A good place to start is to understand that there is a grammar to graphics and what you want to construct upon receiving a plot command is a symbolic representation of the graph. For Mathematica, you can do something like
FullForm[Plot[Sin[x], {x, 0, 2 Pi}]]
to see the internal representation Mathematica uses. Basically you need to describe the line segments (2D) or meshes (3D) you want to draw in terms of their color and coordinates. Also, there needs to information about the scale of the graph and how to draw tick marks, label axes, etc.
This leads us to the heart of the question, how do you determine the line segment you want to draw from a function and a range? If you dig around in the help file for plot, you see a few things. First there is a plot points option and a MaxRecursion option. This leads me to believe (and this is just an educated guess, but it is how I would do it) that Mathematica plots the initial number of points on an even interval over the range to get a starting value. The next part is to identify regions where change exceeds some threshold and then to sample more points until the "change" between any two points in your line segment is below a threshold. Mathematica does this recursively, hence the MaxRecursion option.

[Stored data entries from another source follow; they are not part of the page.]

| formula | space group | theory | remark | bulk modulus [GPa] |
|---|---|---|---|---|
| ZrZn2Ga | I4/mmm, No. 139 | DFT (PBEsol) | - | 103 |
| ordered Mg0.6Zn0.4Se | I-4m2, No. 119 | DFT (PBEsol) | - | 54 |
| CoAg5 | Cmmm | DFT (PBEsol) | not the ground state | 126 |
| ordered Mg0.25Hg0.25Zn0.5Se | P3m1, No. 156 | DFT (PBEsol) | - | 55 |
| Y2Rh3Cu | R-3m, No. 166 | MACE-MPA-0 (machine-learned potential) | - | 124 |
| Bi3SbS4Br4 | P1, No. 1 | rVV10 | - | 26 |
| ordered CdPbP1.5Sb0.5 | C2, No. 5 | PET-OMat-S (machine-learned potential) | - | 42 |
| Ta4NbMo2 | Cmmm, No. 65 | DFT (PBEsol) | - | 216 |
| LaYAl2 | Amm2, No. 38 | DFT (PBEsol) | - | 53 |
| ordered Cd0.5Hg0.25Zn0.25Se | Amm2, No. 38 | PET-OMAD-S (machine-learned potential) | - | 53 |
| GaAl2BAs4 | R3m | GFN1-xTB (tight binding) | - | 80 |
| ordered W0.25Mo0.75S2 | P-6m2, No. 187 | GFN1-xTB (tight binding) | doubtful: it relaxed to a cell whose proportions differ from the given one's by over 8% | 56 |
| ScAuO2 | R-3m | r2SCAN meta-GGA | - | 149 |
| TiNb5 | C2/m | PET-MAD-S 1.6 (machine-learned potential) | - | 119 |
| NbW3Si8 | Pmmm, No. 47 | MACE-MPA-0 (machine-learned potential) | - | 275 |
| Zr4AlSn | I422 | PET-OMat-S (machine-learned potential) | - | 102 |
| Cu2Zn3 | R-3m | PET-MAD-S 1.6 (machine-learned potential) | - | 111 |
| Cd3Zn2Se2Te3 | R3m | PET-OMat-S (machine-learned potential) | - | 41 |
| Cs2AuH | R-3m, No. 166 | PET-MAD-S 1.6 (machine-learned potential) | - | 9 |
| NaAlSnTeSe3 | P1, No. 1 | PET-OMat-S (machine-learned potential) | - | 17 |
| NbV3Au2 | P-1 | SevenNet-l3i5 (machine-learned potential) | - | 169 |
| ordered CaZnSi0.5Ge0.5 | P-6m2, No. 187 | DFT (PBEsol) | - | 57 |
| Sc3Co2PdAg3Zn3 | Imm2, No. 44 | PET-OMat-S (machine-learned potential) | - | 90 |
| Ag3Si | Pmm2 | DFT (PBEsol) | - | 118 |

With DFT (r2SCAN), we obtain for trigonal InO₆ScTe in P-31c, #163 an E(VB) − E(VB−1) of 0.00 eV.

formula, case, theory, remark, effective electron–electron correlation energy U [eV]
peroxide defect formed by hole self-trapping (charge state +2) in a-InGaZnO4 (cooling rate 3 K/ps), "within a few Å of an O site at EV, original bond distances 1.82 Å (Ga–O) and 1.98/2.02/2.11 Å (Zn–O)", HSE06 (relaxed in HSE06), "a learned potential made the glass; not checked against measurements, and a related check on crystals missed; one site in one model", -0.61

Computed values

BiCo2Ti in Fm-3m, cubic / r2SCAN / lowest optical phonon at the zone centre (negative if imaginary) -96.50 cm⁻¹
TiMo5N6 in P-3m1, trigonal / SevenNet-l3i5 (machine-learned potential) / lowest optical phonon at the zone centre (negative if imaginary) -159.8 cm⁻¹
ordered Ge0.5Si2.5N4 in Pm, monoclinic, ε_biax = -3.6% in the (100) plane, all other strains zero / PBEsol / lowest optical phonon at the zone centre (negative if imaginary) 126.0 cm⁻¹ / mean electronic relative permittivity 4.346 / long-wavelength refractive index (mean over directions) 2.085
SiGe in P3m1, +1% biaxial strain in the (0001) plane / GFN1-xTB (tight binding) / lowest optical phonon at the zone centre (negative if imaginary) 50.13 cm⁻¹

| Compound | System | Method | Remark | Core-level Si 2p3/2 binding energy (from the vacuum level of the adsorbate-free surface, calibrated to one measured line) [eV] | Core-level Si 2p3/2 binding-energy shift (relative to the substrate's own line) [eV] |
|---|---|---|---|---|---|
| bare Si(100), with buckled dimers (p(2×2)) | surface Si atom (bonded to 3 Si, and to Zr of the adsorbate; 0.2 Å below the adsorbate-free surface's top heavy atom; one of 2 alike) beside reacted ZrCl4 (split into Cl2Zr (on Si) and 2 × Cl (on Si)), coverage 0.85 per nm² | PBEsol ΔSCF on r2SCAN+rVV10 geometries | its lab check passed, but had no case like this; other products may be lower | 104.06 | -0.28 |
HSE06 at r²SCAN's lattice gives Cl on C's site in 4H-SiC (space group P63mc) (4H polytype, charge -1, Cs symmetry) an average Cl–Si bond length over 2 bonds to the defect Cl of 2.198 angstrom. PBEsol at r²SCAN's lattice predicts that interstitial Cl (Cl_i) in Si-I (charge state +1, C2 symmetry) (remark: further local modes may be missing) has a Cl–Si separation averaged over 2 neighbours of the defect's chlorine atom (64-site supercell, single-k-point sampling) of 2.166 angstrom.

Calculated properties

| Compound | Symmetry | Functional | Mean distance from the Lu site to its 8 nearest neighbours [Å] |
|---|---|---|---|
| LaLuTa2O8 | C2 | PBE | 2.367 |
First-principles data

Calculations on the (010) facet of GeSi<sub>4</sub>Sn (space group Imm2) (H-terminated 6.0 Å slab) with LDA yield an electron affinity of 3.20 eV.

Calculations on a (111)-cut slab of CdF<sub>2</sub> (ca. 10 Å thick, outermost fluorine exchanged for chlorine) with PBE yield an electron affinity of 5.29 eV.

Experiment gives TeZn (cubic, F-43m) an electron affinity of 3.5 eV. Calculations on the (11-20) facet of wurtzite TeZn (space group P6<sub>3</sub>mc) (4.4 Å thin film) with PBE yield an electron affinity of 2.95 eV.

In the lab, N4Si3 (amorphous) shows an electron affinity of 2.1 eV. Calculations on the (0001) facet of beta-N<sub>4</sub>Si<sub>3</sub> (7.3 Å thin film) with HSEsol yield an electron affinity of 3.44 eV.

Calculations on the (100) surface of Mg3Zn2O5 (space group C2/m) (8.7 Å film) with LDA yield an electron affinity of 4.07 eV.

With HSE06@PBE, we obtain for the (010) facet of ordered Cd<sub>0.25</sub>Hg<sub>0.5</sub>Zn<sub>0.25</sub>S (space group Cm) (6.2 Å thin film) an electron affinity of 4.25 eV.

With PBE, we obtain for the (11-20) facet of ordered Cd<sub>0.5</sub>Hg<sub>0.5</sub>S<sub>0.5</sub>Se<sub>0.5</sub> (space group R3m) (8.5 Å thin film) an electron affinity of 4.52 eV.

Calculations on the (100) facet of AsIn<sub>3</sub>PSb (space group Imm2) (6.5 Å thin film) with LAK yield an electron affinity of 4.38 eV.

Calculations on the (010) facet of ordered GeSe<sub>0.5</sub>Te<sub>0.5</sub> (space group Cm) (10.1 Å thin film) with LDA yield an electron affinity of 4.37 eV.

With vdW-DF2, we obtain for a free-standing 2D crystal of HSi<sub>3</sub> (Cl substituted for the outermost H atoms) an electron affinity of 4.66 eV.

Calculations on a free-standing 2D crystal of ordered MoS<sub>0.5</sub>Se<sub>1.5</sub> (space group P2/m) (layer number N = 1) with LDA (remark: doubtful) yield an electron affinity of 4.39 eV.

In the lab, SZn (phase not stated) shows an electron affinity of 3.9 eV (300 K). Calculations on the (11-20) facet of 15R-SZn (space group R3m) (7.7 Å thin film) with PBE yield an electron affinity of 3.62 eV.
Calculated properties

- CoAu3 in P4/mmm: r2SCAN meta-GGA (remark: not the ground state) net magnetic moment 0.5 μB per atom
- Ca2LaRuO6 in P-1, at the lattice parameters of Ba2LaRuO6: WC net magnetic moment 0.3 μB per atom
- Co4Ga3Ge in P4/mmm, ε_[110] = +1%, uniaxial: DFT-LDA net magnetic moment 0.1 μB per atom
- MnZn2CoSe4 in P-42m, +1.5% uniaxial strain along [001]: GGA-PBEsol (remark: doubtful: a reported test of magnetic order or of stability may not show what is said of it) net magnetic moment 0.2 μB per atom
- ScCo2Sn in Fm-3m: r2SCAN meta-GGA net magnetic moment 0.3 μB per atom [measured: saturation moment per atom = 0.255 μB (at 4.2 or 5 K)]
- Mn4S3Se in Cm, at the lattice parameters of Cd4S3Se: DFT-LDA net magnetic moment 2.5 μB per atom
- Sr2ZrFeO6 in Fm-3m: GGA-PBEsol net magnetic moment 0.2 μB per atom
- MnPdPt2O6 in Cmmm: r2SCAN+rVV10 (remark: not the ground state) net magnetic moment 0.5 μB per atom
- NaLa2FeO6 in R-3: HSE06 hybrid DFT net magnetic moment 0.3 μB per atom
- NaLi2MoF6 in R-3, -3% uniaxial strain along [0001]: mBJ net magnetic moment 0.3 μB per atom
- MnPtCu2 in I4/mmm: DFT-LDA net magnetic moment 1.0 μB per atom
- Y6Co4NiPd in I4/mmm, ε = +2.4% along [100], all other strain components zero: r2SCAN meta-GGA net magnetic moment 0.2 μB per atom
| compound | symmetry | method | result |
|---|---|---|---|
| Sc2HfN | P3m1 | DFT-r2SCAN | formation energy -1.07 eV atom⁻¹ |
| trigonal SrBiRuO6 | P312 | DFT-r2SCAN | maximum magnetic moment on an individual atom 1.46 μB; μ_0M_s 0.00 T; energy advantage of parallel spin alignment over the best alternative arrangement -60 meV per magnetic atom |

DFT results

formula  space group  case  theory  remark  result  measured
tetragonal Sr2NiTeO6  No. 87  -0.5% [001] uniaxial strain  PBE  not the ground state  volume per atom 12.8 Å³/atom  unstrained Sr2NiTeO6 (C2/m): volume 12.34 Å³/atom (diffraction)
orthorhombic MnIr2Au  No. 25  using the MnCo2Au cell parameters  r2SCAN  -  total magnetic moment per atom 1.01 μB per atom  -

{"formula": "PdAu", "sg": "Pmma", "case": "neutral Au vacancy, 32-atom cell", "xc": "PBEsol+DMFT", "highest long-lived on-site d-electron moment in the paramagnetic (PM) phase [μ_B]": 0.066, "max. d-shell μ_inst [μ_B]": 0.644}
{"formula": "MnGa2O4 (manganese gallate)", "sg": "C2/m", "case": "(010) facet, thickness t = 4.5 Å", "xc": "PBEsol+DMFT", "remark": "not the ground state", "highest long-lived on-site d-electron moment in the paramagnetic (PM) phase [μ_B]": 4.838, "max. d-shell μ_inst [μ_B]": 4.854}
{"formula": "Hf2Ir2CoNiAl2", "sg": "P-4m2", "case": "substitutional Ga impurity at the Al site, doped with 12.5% gallium", "xc": "PBEsol+DMFT", "highest long-lived on-site d-electron moment in the paramagnetic (PM) phase [μ_B]": 0.707, "max. d-shell μ_inst [μ_B]": 1.515}
{"formula": "TiNiAg", "sg": "I4mm", "case": "Al substituting for Ni, 1 in 9", "xc": "PBEsol+DMFT", "highest long-lived on-site d-electron moment in the paramagnetic (PM) phase [μ_B]": 0.163, "max. d-shell μ_inst [μ_B]": 1.658}
{"formula": "CaZrMn4Si4", "sg": "P4/mmm", "case": "substitutional Pb impurity at the Si site (site 2 of 2), 1-in-16 replacement", "xc": "PBEsol+DMFT", "highest long-lived on-site d-electron moment in the paramagnetic (PM) phase [μ_B]": 1.998, "max. d-shell μ_inst [μ_B]": 2.630}
{"formula": "RuTlTeO6", "sg": "P312", "case": "(11-20) surface, 5.3 Å film", "xc": "PBEsol+DMFT", "highest long-lived on-site d-electron moment in the paramagnetic (PM) phase [μ_B]": 0.296, "max. d-shell μ_inst [μ_B]": 1.629, "ratio of the quasiparticle effective mass to the band mass": 1.248}
{"formula": "MgNbZn2(110)", "sg": "P4/mmm", "case": "thickness t = 4.1 Å", "xc": "PBEsol+DMFT", "highest long-lived on-site d-electron moment in the paramagnetic (PM) phase [μ_B]": 0.214, "max. d-shell μ_inst [μ_B]": 1.832, "ratio of the quasiparticle effective mass to the band mass": 1.114}
{"formula": "WVO4", "sg": "I4_1md", "xc": "PBEsol+DMFT", "highest long-lived on-site d-electron moment in the paramagnetic (PM) phase [μ_B]": 0.433, "max. d-shell μ_inst [μ_B]": 1.601}
{"formula": "Ta3MoN2", "sg": "P3m1", "xc": "PBEsol+DMFT", "highest long-lived on-site d-electron moment in the paramagnetic (PM) phase [μ_B]": 0.142, "max. d-shell μ_inst [μ_B]": 1.777}
{"formula": "Ru3Co3Ni2Al4(100)", "sg": "P2/m", "case": "thickness t = 12.1 Å", "xc": "PBEsol+DMFT", "highest long-lived on-site d-electron moment in the paramagnetic (PM) phase [μ_B]": 0.688, "max. d-shell μ_inst [μ_B]": 1.512, "ratio of the quasiparticle effective mass to the band mass": 1.713}
{"formula": "PtAg3", "sg": "Pm-3m", "case": "substitutional Fe impurity at the Ag site, doped with 4.17% iron", "xc": "PBEsol+DMFT", "highest long-lived on-site d-electron moment in the paramagnetic (PM) phase [μ_B]": 2.901, "max. d-shell μ_inst [μ_B]": 2.987}
{"formula": "AgNi2AsO6", "sg": "R3", "xc": "PBEsol+DMFT", "highest long-lived on-site d-electron moment in the paramagnetic (PM) phase [μ_B]": 1.838, "max. d-shell μ_inst [μ_B]": 1.895}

[HSE06 + one-dimensional multiphonon theory] diamond-cubic Ge in Fd-3m, #227, Ti_Ge, overall spin moment 1 μB when the defect charge is -1, 2 μB when it is -2, metastable arrangement when it is -1 (remark: it has rearranged away from the named sites; a lower state was found; one charge would lose its carrier to a band; this level is far from its measurements; such values missed their lab check badly, and real capture can be far faster): electron capture cross section by direct multiphonon emission at 300 K for the defect in charge state -1 = 1.1e-17 cm², electron capture cross section by direct multiphonon emission at 150 K for the defect in charge state -1 = 1.3e-18 cm², electron capture cross section by direct multiphonon emission at 450 K for the defect in charge state -1 = 2e-17 cm², nonradiative electron capture coefficient at 300 K, direct multiphonon emission, for a center initially in charge state -1 = 2.7e-10 cm³/s, apparent activation energy for thermally activated electron capture, from σn(T) near 300 K, capture at charge -1 = 0.05 eV
[RPBE//rev-vdW-DF2] adsorbed NH2N on Mo(110) (remark: the same calculation in rev-vdW-DF2 missed its lab check): formation energy w.r.t. NH3(g) + H2(g) = 0.54 eV
[r2SCAN] tetragonal-phase WSi2(110) / TiN(111) (N-terminated) coincidence interface containing interstitial O, 1 solute per 0.71 nm², 4:9 surface unit cell match, twist angle 0.2°, TiN strain 1.2% and 0.4% (remark: not checked against measurements; an idealized interface, with no sites tried inside the TiN): E_seg at the most stable site, relative to a bulk WSi2 interstitial site (negative = bound) = -4.23 eV
[scalar-relativistic r²SCAN] isolated H⁰–La⁰ atom pair, lowest-energy spin-unrestricted solution found: ⟨S²⟩ value at R = 1.2 Å = 0.00, ⟨S²⟩ value at R = 1.3 Å = 0.00, ⟨S²⟩ value at R = 1.4 Å = 2.00, ⟨S²⟩ value at R = 1.5 Å = 2.00, ⟨S²⟩ value at R = 1.6 Å = 2.00
[transition-state theory on optB88-vdW//r²SCAN+rVV10] clean TiN (100) facet, reaction [C4H7O]* + Mo(cht)(CO)3 → [C4H7O]Mo(cht)(CO)2* + CO (Mo(cht)(CO)3 = tricarbonyl(cycloheptatriene)molybdenum) at a full inhibitor layer of butanal (bound by butanal → C4H7O* + ½ H2; 5.6 per nm²), 1.78 nm² supercell, gas pressure 10 Pa (remark: not checked against measurements; a spectator ligand has slipped on or left its metal; its electronic state is in doubt; with estimated vibrations): Arrhenius Ea of the reaction from the adsorbed state at 250 °C = 3.04 eV, log10 of the surface reaction rate constant relative to the adsorbed state, k in s⁻¹, T = 250 °C = -18.5
[r²SCAN on HSE06 geometries] beta-Si3N4, C_N–H_i, charge -1, spin 1/2, on the N site with 3 Si at a mean 1.74 Å, about Cs symmetry, nucleus: Si with 4 N at 1.71 to 1.73 Å, 3.11 Å from the atom with the most spin, mean of 2 alike (remark: this charge is never the stable one): integrated spin magnetization in the atom's Voronoi volume = 0.025 electrons
[DD-PBE0 on r²SCAN+rVV10 geometries] rutile-type TiO2 with 2 substitutional Sc on the Ti sublattice and 1 vacancy on the O sublattice per 8-formula-unit cell, most stable of the arrangements considered, (110) epilayer, +2% equibiaxial strain, symmetry Imm2 (remark: not checked against measurements; for one orientation of the dopants): theoretical Eg = 3.66 eV
[scalar-relativistic CCSD(T)] isolated Cr⁰–Ge⁰ atom pair, lowest electronic state found, relative to the separated-atom limit (remark: not checked against measurements): interaction energy at a separation of 2 Å = -0.315 eV, interaction energy at a separation of 2.2 Å = -1.124 eV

So far I have been pretty vague about defining rate of change. A more useful way to describe change is to take 3 pts on your line segment. Assume a linear relationship between the 1st and 3rd point and, assuming this linear relationship, make a prediction about what the 2nd point would be. If the error of this prediction is sufficiently low, then consider the next group of three points. If the error is above a threshold, then you should sample some more points in this region until the threshold is met. In this way you will require relatively few points where the curve is relatively straight and more at the "interesting" parts where it bends in new directions. The smoothness of the curve you draw will be proportional to the error you are willing to tolerate in the linear prediction of points.